#### Assignment
Using the text on a world without fear, answer each question briefly.
(a) Which drink in the husband's hand is named?
(b) For how many months does the woman described as over-protective hibernate with her newborn baby?
(c) What reading do the late-night thermometers show?

#### Document section
---------------

In a world without fear, I'd just be me. I'd laugh more, live more, smile more, love more.
I'd eat meat. My husband would love me even more if I just took a bite of that dead rotting flesh, known as the hamburger. Or if I lived a little and took a swig of that Dr. Pepper in his hand. Yep, he'd definitely love me more.
But we don't live in a safe world. Our world is filled with all kinds of fears, and I can almost guarantee I suffer from living with at least 80% of those fears.
But I can't change that very easily. People still see what they want, say what they want. They will still see a hyper mother who is over-reacting, or perhaps a woman who is over-protective, who hibernates for 5 months with her newborn baby because she's afraid he'll get sick.
But I'm me. And these are my fears. And we're in a world full of them.
But you know what's beautiful to me? The knowledge that someday, this world will be different. There won't be any fear or pain or tears, or late-night thermometers that read 103.6. That's right. I'll stop at their doorways to watch them sleep, knowing in the morning they'll wake up perfectly fine. Then I'll go to bed calm & assured.
There won't be any guilt when I pass a homeless man, or tears shed every time a news story talks of a child being abused.
No. There will be hope.
A world without fear. It seems so distant & foreign.
But for a girl who lives with constant fears, that sure sounds like heaven.

---------------

#### Given data
Relaxed structures from a DFT study of ZnEt2 adsorbed on bare NiSi(010), in the setting Pnma, whose b is the shortest axis

They can include metastable forms and reference structures, such as a clean host or a free molecule. Learned potentials proposed many of the starting structures, and made any amorphous part.

A slab (C4H10Ni80Si80Zn), relaxed in r2SCAN+rVV10 with the first 64 atoms held:
175
Lattice="15.057 0 0 -1.2938 15.0013 0 0 0 31" pbc="T T F"
Si 0.959 0.353 5
Si 8.488 0.353 5
Si 4.033 0.986 5
Si 11.562 0.986 5
Ni 6.283 1.199 5
Ni 13.811 1.199 5
Ni 0.978 2.612 5
Ni 8.506 2.612 5
Si 4.4 4.103 5
Si 11.929 4.103 5
Si -0.054 4.736 5
Si 7.474 4.736 5
Ni 2.195 4.949 5
Ni 9.724 4.949 5
Ni 4.419 6.363 5
Ni 11.947 6.363 5
Si 0.312 7.853 5
Si 7.841 7.853 5
Si 3.386 8.487 5
Si 10.915 8.487 5
Ni 5.636 8.699 5
Ni 13.165 8.699 5
Ni 0.331 10.113 5
Ni 7.859 10.113 5
Si 3.753 11.604 5
Si 11.282 11.604 5
Si -0.701 12.237 5
Si 6.827 12.237 5
Ni 1.548 12.45 5
Ni 9.077 12.45 5
Ni 3.772 13.863 5
Ni 11.3 13.863 5
Ni 2.463 1.138 6.674
Ni 9.991 1.138 6.674
Ni 4.686 2.551 6.674
Ni 12.215 2.551 6.674
Si 6.936 2.764 6.674
Si 14.464 2.764 6.674
Si 2.482 3.398 6.674
Si 10.01 3.398 6.674
Ni 5.904 4.888 6.674
Ni 13.432 4.888 6.674
Ni 0.599 6.302 6.674
Ni 8.127 6.302 6.674
Si 2.848 6.515 6.674
Si 10.377 6.515 6.674
Si 5.922 7.148 6.674
Si 13.451 7.148 6.674
Ni 1.816 8.639 6.674
Ni 9.344 8.639 6.674
Ni 4.04 10.052 6.674
Ni 11.568 10.052 6.674
Si 6.289 10.265 6.674
Si 13.818 10.265 6.674
Si 1.835 10.898 6.674
Si 9.363 10.898 6.674
Ni 5.257 12.389 6.674
Ni 12.785 12.389 6.674
Ni -0.048 13.802 6.674
Ni 7.48 13.802 6.674
Si 2.201 14.015 6.674
Si 9.73 14.015 6.674
Si 5.275 14.649 6.674
Si 12.804 14.649 6.674
Si 8.361 0.467 8.195
Si 11.696 0.867 8.191
Si 11.798 4.227 8.181
Si 0.072 4.626 8.184
Si 0.185 7.974 8.186
Si 3.515 8.372 8.19
Si 3.632 11.722 8.19
Si 6.956 12.123 8.188
Ni 2.294 4.908 8.348
Si 1.065 0.299 8.43
Ni 13.922 1.146 8.375
Ni 6.214 1.276 8.366
Ni 1.068 2.562 8.379
Ni 8.449 2.703 8.359
Si 4.487 4.035 8.437
Si 7.409 4.815 8.42
Ni 9.661 5.035 8.37
Ni 4.506 6.307 8.372
Ni 11.891 6.461 8.351
Si 7.931 7.794 8.422
Si 10.845 8.572 8.423
Ni 5.735 8.655 8.353
Ni 13.101 8.782 8.361
Ni 7.947 10.059 8.369
Ni 0.278 10.209 8.362
Si 11.371 11.547 8.424
Si -0.76 12.323 8.418
Ni 9.174 12.403 8.354
Ni 1.497 12.534 8.379
Ni 11.395 13.812 8.388
Ni 3.717 13.959 8.352
Si 3.945 1.075 8.46
Ni 10.006 1.133 9.617
Ni 12.2 2.571 9.598
Ni 13.439 4.89 9.603
Ni 0.585 6.32 9.608
Ni 1.83 8.63 9.616
Ni 4.038 10.064 9.617
Ni 5.279 12.376 9.614
Ni 7.47 13.814 9.623
Si 14.418 2.843 9.888
Si 10.091 3.368 9.902
Si 2.806 6.588 9.905
Si 13.525 7.123 9.907
Si 6.257 10.338 9.91
Si 1.927 10.865 9.908
Si 9.686 14.087 9.902
Si 5.347 14.613 9.903
Si 6.959 2.671 10.175
Si 2.395 3.428 10.15
Ni 5.978 4.887 10.242
Ni 8.12 6.378 10.249
Si 10.417 6.441 10.167
Si 5.847 7.176 10.165
Ni 11.551 10.122 10.248
Si 13.831 10.151 10.161
Si 9.282 10.924 10.171
Ni 12.861 12.394 10.243
Ni -0.029 13.866 10.229
Si 2.264 13.971 10.178
Si 12.823 14.707 10.198
Ni 4.669 2.598 10.27
Ni 9.422 8.632 10.257
Ni 2.533 1.121 10.361
Ni 13.533 1.546 11.492
Ni 8.858 2.342 11.503
Ni 1.884 5.267 11.495
Ni 12.305 6.085 11.513
Ni 5.334 9.023 11.514
Ni 0.685 9.83 11.499
Si -0.302 11.932 11.53
Ni 8.777 12.784 11.516
Ni 4.171 13.558 11.532
Si 8.791 0.01 11.591
Ni 6.661 0.97 11.617
Si 11.241 1.195 11.558
Ni 0.741 2.884 11.594
Si 12.175 3.758 11.575
Si 4.134 4.466 11.631
Si 7.856 4.46 11.602
Ni 10.058 4.75 11.6
Si -0.415 4.918 11.554
Ni 4.188 6.681 11.602
Si 0.559 7.5 11.584
Si 7.538 8.208 11.624
Si 11.297 8.207 11.635
Ni 13.502 8.484 11.627
Si 3.027 8.704 11.577
Ni 7.633 10.426 11.611
Si 4.002 11.251 11.582
Si 10.982 11.966 11.607
Ni 1.89 12.264 11.6
Si 6.471 12.452 11.583
Ni 11.116 14.175 11.553
Si 4.464 0.634 11.756
Si 0.694 0.613 11.869
Zn 2.99 2.387 12.626
H 1.079 13.411 13.527
H 13.683 14.093 13.606
C -0.569 14.839 13.612
C 0.715 14.231 14.164
H 1.524 14.959 14.228
H 0.38 0.639 14.277
H 2.196 4.946 14.3
C 2.861 2.886 14.555
H 0.888 3.804 14.577
C 1.92 4.04 14.85
H 3.881 3.097 14.88
H 2.536 1.969 15.053
H 0.554 13.815 15.161
H 1.93 4.293 15.916

A slab (C4H10Ni80Si80Zn), relaxed in r2SCAN+rVV10 with the first 64 atoms held:
175
Lattice="15.057 0 0 -1.2938 15.0013 0 0 0 31" pbc="T T F"
Si 0.959 0.353 5
Si 8.488 0.353 5
Si 4.033 0.986 5
Si 11.562 0.986 5
Ni 6.283 1.199 5
Ni 13.811 1.199 5
Ni 0.978 2.612 5
Ni 8.506 2.612 5
Si 4.4 4.103 5
Si 11.929 4.103 5
Si -0.054 4.736 5
Si 7.474 4.736 5
Ni 2.195 4.949 5
Ni 9.724 4.949 5
Ni 4.419 6.363 5
Ni 11.947 6.363 5
Si 0.312 7.853 5
Si 7.841 7.853 5
Si 3.386 8.487 5
Si 10.915 8.487 5
Ni 5.636 8.699 5
Ni 13.165 8.699 5
Ni 0.331 10.113 5
Ni 7.859 10.113 5
Si 3.753 11.604 5
Si 11.282 11.604 5
Si -0.701 12.237 5
Si 6.827 12.237 5
Ni 1.548 12.45 5
Ni 9.077 12.45 5
Ni 3.772 13.863 5
Ni 11.3 13.863 5
Ni 2.463 1.138 6.674
Ni 9.991 1.138 6.674
Ni 4.686 2.551 6.674
Ni 12.215 2.551 6.674
Si 6.936 2.764 6.674
Si 14.464 2.764 6.674
Si 2.482 3.398 6.674
Si 10.01 3.398 6.674
Ni 5.904 4.888 6.674
Ni 13.432 4.888 6.674
Ni 0.599 6.302 6.674
Ni 8.127 6.302 6.674
Si 2.848 6.515 6.674
Si 10.377 6.515 6.674
Si 5.922 7.148 6.674
Si 13.451 7.148 6.674
Ni 1.816 8.639 6.674
Ni 9.344 8.639 6.674
Ni 4.04 10.052 6.674
Ni 11.568 10.052 6.674
Si 6.289 10.265 6.674
Si 13.818 10.265 6.674
Si 1.835 10.898 6.674
Si 9.363 10.898 6.674
Ni 5.257 12.389 6.674
Ni 12.785 12.389 6.674
Ni -0.048 13.802 6.674
Ni 7.48 13.802 6.674
Si 2.201 14.015 6.674
Si 9.73 14.015 6.674
Si 5.275 14.649 6.674
Si 12.804 14.649 6.674
Si 8.363 0.47 8.187
Si 11.685 0.873 8.195
Si 11.806 4.219 8.194
Si 0.066 4.63 8.196
Si 0.197 7.958 8.2
Si 3.505 8.375 8.198
Si 3.631 11.708 8.197
Si 6.967 12.129 8.195
Ni 8.455 2.706 8.346
Ni 0.286 10.193 8.348
Si 1.032 0.289 8.423
Si 3.969 1.063 8.419
Ni 13.902 1.142 8.389
Ni 6.223 1.279 8.372
Ni 1.056 2.559 8.375
Si 4.488 4.048 8.422
Si 7.41 4.82 8.424
Ni 2.288 4.906 8.352
Ni 9.666 5.034 8.367
Ni 4.503 6.313 8.371
Ni 11.896 6.457 8.357
Si 7.928 7.794 8.425
Si 10.853 8.572 8.426
Ni 5.73 8.654 8.352
Ni 13.11 8.776 8.366
Ni 7.947 10.06 8.361
Si 11.378 11.545 8.419
Si -0.755 12.307 8.404
Ni 9.194 12.407 8.396
Ni 1.494 12.525 8.37
Ni 11.387 13.814 8.351
Ni 3.716 13.948 8.356
Ni 10.001 1.136 9.623
Ni 12.197 2.572 9.633
Ni 13.442 4.887 9.637
Ni 0.591 6.311 9.645
Ni 1.83 8.624 9.641
Ni 4.033 10.059 9.636
Ni 5.275 12.377 9.611
Ni 7.492 13.833 9.616
Si 14.417 2.849 9.908
Si 10.07 3.376 9.91
Si 2.814 6.582 9.918
Si 13.528 7.124 9.916
Si 6.254 10.332 9.907
Si 1.91 10.858 9.915
Si 5.356 14.607 9.897
Si 9.755 14.131 9.97
Ni 2.528 1.134 10.235
Ni 4.682 2.624 10.243
Si 6.976 2.707 10.158
Si 2.422 3.43 10.159
Ni 5.978 4.89 10.249
Si 10.415 6.442 10.17
Si 5.85 7.181 10.165
Si 13.871 10.162 10.17
Si 9.261 10.897 10.176
Ni 12.884 12.349 10.223
Ni -0.078 13.856 10.243
Si 2.222 13.934 10.17
Si 12.586 14.615 10.237
Ni 8.119 6.376 10.253
Ni 9.423 8.629 10.255
Ni 11.563 10.134 10.263
Si 0.641 0.699 11.533
Ni 13.509 1.522 11.5
Ni 8.856 2.344 11.527
Ni 1.907 5.267 11.525
Ni 12.295 6.107 11.525
Ni 5.344 9.027 11.527
Ni 0.695 9.832 11.535
Si 10.956 12.058 11.497
Ni 8.746 12.773 11.495
Ni 4.123 13.594 11.505
Si 8.681 0.021 11.564
Si 4.394 0.714 11.615
Ni 6.589 1.014 11.579
Si 11.186 1.293 11.558
Ni 0.769 2.91 11.585
Si 12.165 3.796 11.585
Si 4.107 4.449 11.635
Si 7.84 4.469 11.644
Ni 10.043 4.761 11.61
Si -0.399 4.935 11.59
Ni 4.206 6.669 11.608
Si 0.557 7.509 11.605
Si 7.538 8.198 11.641
Si 11.294 8.221 11.636
Ni 13.501 8.497 11.625
Si 3.039 8.692 11.595
Ni 7.62 10.421 11.625
Si 4.002 11.264 11.591
Si -0.311 11.947 11.625
Ni 1.888 12.243 11.61
Si 6.445 12.427 11.579
Ni 10.964 14.25 11.947
H 12.697 13.885 13.551
Zn 9.223 14.165 13.553
C 11.692 14.195 13.865
H 13.503 1.302 14.05
H 11.338 13.384 14.515
H 6.224 14.065 14.519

---------------

#### Task result
(a) Dr. Pepper
(b) 5 months
(c) 103.6